Reactive Phosphine Combinatorial Co-Sputtering of Cation-Disordered ZnGeP2 Films

The discovery of new materials by coupling high-throughput synthesis with computational screening is being increasingly adopted. However, thus far, phosphides have been largely overlooked for both computational screening and high-throughput synthesis. In this paper, we report on the use of a high-throughput synthesis technique, reactive combinatorial co-sputtering with PH₃, to deposit ZnGeP₂ thin films. We grew amorphous films over a wide range of compositions and found an upper limit in growth temperature determined by Zn and P volatility. We found that depositing in a Ge-limited regime could be utilized to slow the growth rate to compensate for the desorption of the Zn and P. Crystalline films were achieved by depositing films at higher temperatures in this Ge-limited regime with a reduced deposition rate.

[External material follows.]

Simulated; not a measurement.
{"title": "H* + H* → H₂(g), at neighbouring atoms of two dimers in one row (Si–H and Si–H) on H-covered Si(001)-2×1, with one Sb atom as the first atom's partner in its dimer", "sort": "recombinative desorption", "process": "epitaxy on Si from the vapour, or its doping, pretreatment or contamination", "equation": "H* + H* → H₂(g)", "surface": "H-covered Si(001)-2×1, with one Sb atom as the first atom's partner in its dimer: rows of dimers, eight to a cell. Each dangling bond bears H, except on Sb. The site is neighbouring atoms of two dimers in one row (Si and Si), which each bear H. In the equation, * marks a group on the surface.", "series": [{"series": "recombinative desorption, as a guest atom changes (reaction: H* + H* → H₂(g); crystal: Si; face: (001)-2×1; cover of the other sites: H; at neighbouring atoms of two dimers in one row (Si–H and Si–H))", "what_changes": "a guest atom", "here": "with one Sb atom as the first atom's partner in its dimer"}, {"series": "recombinative desorption, as the cover of the other sites changes (reaction: H* + H* → H₂(g); crystal: Si; face: (001)-2×1; a guest atom: with one Sb atom as the first atom's partner in its dimer; at neighbouring atoms of two dimers in one row (Si–H and Si–H))", "what_changes": "the cover of the other sites", "here": "H"}, {"series": "recombinative desorption, as the reaction changes (crystal: Si; face: (001)-2×1; cover of the other sites: H; site: neighbouring atoms of two dimers in one row; a guest atom: with one Sb atom as the first atom's partner in its dimer)", "what_changes": "the reaction", "here": "H* + H* → H₂(g), at neighbouring atoms of two dimers in one row (Si–H and Si–H)"}, {"series": "recombinative desorption, as the crystal changes (reaction: H* + H* → H₂(g); face: (001)-2×1; cover of the other sites: H; site: neighbouring atoms of two dimers in one row; a guest atom: with one Sb atom as the first atom's partner in its dimer)", "what_changes": "the crystal", "here": "Si, at neighbouring atoms of two dimers in one row (Si–H and Si–H)"}], "method": {"slab": "The slab has 7 atomic layers, and was built at the bulk's r²SCAN+rVV10 lattice constants. Its lowest two layers are held, as is the underside's ending of H. The top's reconstruction and cover were chosen, and weren't tested against others. For this record DFT relaxed all but the 64 held atoms of the slab's 159 (Si₁₁₁SbH₄₇), in a periodic cell of 15.37 by 15.37 Å at 90° (2.36 nm²) that is 25 Å high.", "dft": "Plane-wave PAW DFT in our DFT code, with a cutoff of 510 eV (around which the plane waves fade out), the single k-point (0.25, 0.25), Gaussian smearing of 0.02 eV and a dipole correction. Each gas is one molecule in a box, at the same cutoff. Structures were converged on r²SCAN+rVV10's own forces, to 0.03 eV/Å unless a doubt says otherwise, by our optimiser, in which a learned potential only chooses the next point. Each energy is then a single point with a search for lower electronic states, magnetic ones included. The values in HSE06-D3(BJ), rev-vdW-DF2, RPBE and ωB97M-V are such single points on r²SCAN+rVV10's structures, and not those methods' own minima or saddles. RPBE has no dispersion term, so can put a state that dispersion binds, as it does a large adsorbed molecule, far too high.", "search": "Paths were searched with the potential PET-MAD (PET-MAD-S 1.6, learned from r²SCAN without spin), with D3(BJ) added. From 1 choice of reacting atoms it relaxed 95 poses with the bonds half made, tried to climb from 1 of them to saddles, and drove the bonds from 10 other starts, and found 11 paths, repeats included. One of the lowest paths was then tried in DFT. Each saddle has a negative curvature in DFT, and was followed down on both sides. A lower path, or another reaction altogether, may exist.", "zero_point_terms": "They are harmonic, from the vibrations of 10 atoms at and around the reacting bonds, with all the others held."}, "known_errors": ["This sort of step missed our check against measurements. Against 6 measured barriers to the desorption of H₂ from Si, Ge and diamond, and of HCl and HBr from Ge, with zero-point terms added and the lowest of our mechanisms for each, r²SCAN+rVV10 was off by 0.33 eV on average (15% of their mean size), and too high in 4. On the same structures the error was 0.34 eV (15%) in HSE06-D3(BJ), 0.43 eV (19%) in rev-vdW-DF2, 0.49 eV (21%) in RPBE. Of 8 differences over 0.3 eV between those cases, r²SCAN+rVV10 had the right sign in 8, and was off by 0.63 eV (39%) on average. Most of the references rest on desorption peaks with an assumed prefactor, and are uncertain by about 15%. The largest misses, on diamond, are each for one mechanism. For silicon's dihydrides the lower mechanism, in which both H leave one Si atom, was added after the other had missed by 0.65 eV (34%).", "In 94 random steps of this kind, a second search with two to four times the tries found a path more than 0.1 eV lower, or one with no barrier, in 6, where barriers averaged 1.0 eV. Six slower ones hadn't ended, and neither search can find a mechanism that wasn't among its routes.", "On our structures, mostly of non-metals, VASP's single points repeated 133 of r²SCAN+rVV10's barriers to 0.008 eV on average (1% of their mean size), and 159 reaction energies to 0.012 eV (1%). A finer k-mesh moved such values by under 0.01 eV on average (under 1%), and by 0.17 eV at most.", "Energies are electronic ones, extrapolated to no smearing, with no zero-point, thermal or entropy terms and no spin–orbit coupling. They hold for this slab and coverage, and the slab's size wasn't varied for this case."], "reacting_bonds": {"site_and_mechanism": "the two groups join and leave", "bonds_to_form": ["H158–H159"], "bonds_to_break": ["Si11–H158", "Si15–H159"]}, "outcome": "One saddle was found on the path.", "values": [{"quantity": "barrier", "definition": "The energy of the saddle less that of the surface before the step.", "eV": {"r²SCAN+rVV10": 2.35, "HSE06-D3(BJ)": 2.32, "rev-vdW-DF2": 2.1, "RPBE": 2.14, "ωB97M-V": 2.86}, "agreement": "The slab's 4 methods with dispersion span 0.76 eV, or 32% of r²SCAN+rVV10's value.", "zero_point_term_to_add_eV": {"r²SCAN+rVV10": -0.1}}, {"quantity": "reverse barrier", "definition": "The energy of the saddle less that of the path's end.", "eV": {"r²SCAN+rVV10": 0.07, "HSE06-D3(BJ)": 0.06, "rev-vdW-DF2": -0.07, "RPBE": 0.03, "ωB97M-V": 0.18}, "agreement": "The slab's 4 methods with dispersion disagree on the sign, and span 0.25 eV.", "zero_point_term_to_add_eV": {"r²SCAN+rVV10": 0.02}}, {"quantity": "largest rise", "definition": "Each method's own largest rise from one state to a later one, between the reactants and the products, among the states that it calculated. In r²SCAN+rVV10 it's from the surface before the step to the saddle.", "eV": {"r²SCAN+rVV10": 2.35, "HSE06-D3(BJ)": 2.34, "rev-vdW-DF2": 2.25, "RPBE": 2.14, "ωB97M-V": 2.86}, "agreement": "The slab's 4 methods with dispersion span 0.61 eV, or 26% of r²SCAN+rVV10's value.", "zero_point_term_to_add_eV": {"r²SCAN+rVV10": -0.1}}, {"quantity": "reaction energy", "definition": "The energy of the products apart less that of the surface before the step. It's negative where the step releases energy. The surface after is the lowest of 3 relaxed forms.", "eV": {"r²SCAN+rVV10": 2.32, "HSE06-D3(BJ)": 2.34, "rev-vdW-DF2": 2.25, "RPBE": 2.1, "ωB97M-V": 2.73}, "agreement": "The slab's 4 methods with dispersion agree on the sign, and span 0.48 eV, or 21% of r²SCAN+rVV10's value. RPBE, without dispersion, has the same sign as r²SCAN+rVV10.", "zero_point_term_to_add_eV": {"r²SCAN+rVV10": -0.16}}, {"quantity": "reaction energy before anything leaves", "definition": "The energy of the path's end less that of the surface before the step.", "eV": {"r²SCAN+rVV10": 2.28, "HSE06-D3(BJ)": 2.26, "rev-vdW-DF2": 2.17, "RPBE": 2.12, "ωB97M-V": 2.68}, "agreement": "The slab's 4 methods with dispersion agree on the sign, and span 0.51 eV, or 22% of r²SCAN+rVV10's value. RPBE, without dispersion, has the same sign as r²SCAN+rVV10.", "zero_point_term_to_add_eV": {"r²SCAN+rVV10": -0.12}}, {"quantity": "desorption energy of what leaves", "definition": "The energy of the products apart less that of the path's end. It includes the surface's relaxation afterwards, and no barrier to it was searched for.", "eV": {"r²SCAN+rVV10": 0.04, "HSE06-D3(BJ)": 0.08, "rev-vdW-DF2": 0.08, "RPBE": -0.02, "ωB97M-V": 0.06}, "agreement": "The slab's 4 methods with dispersion agree on the sign, and span 0.04 eV.", "zero_point_term_to_add_eV": {"r²SCAN+rVV10": -0.04}}], "rate_constants": {"about": "log₁₀ of rates in s⁻¹ over one saddle at one site, by harmonic transition-state theory. Each takes its method's energies, and r²SCAN+rVV10's quantum vibrations of the atoms that the zero-point terms cover,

X-ray diffraction revealed that the films had crystallized in the zinc blende, cation-disordered structure. The crystalline films exhibited optical absorption energy threshold values ranging from 0.8 to 1.3 eV. Increased Ge content was found in films that exhibited a decreased absorption onset energy. Native defect calculations were used to gain an understanding of the off-stoichiometry seen in these films. This work provides the first high-throughput investigation of ZnGeP₂, demonstrating the ability to grow amorphous and cation disordered ZnGeP₂ over a wide range of compositions with varying optical properties.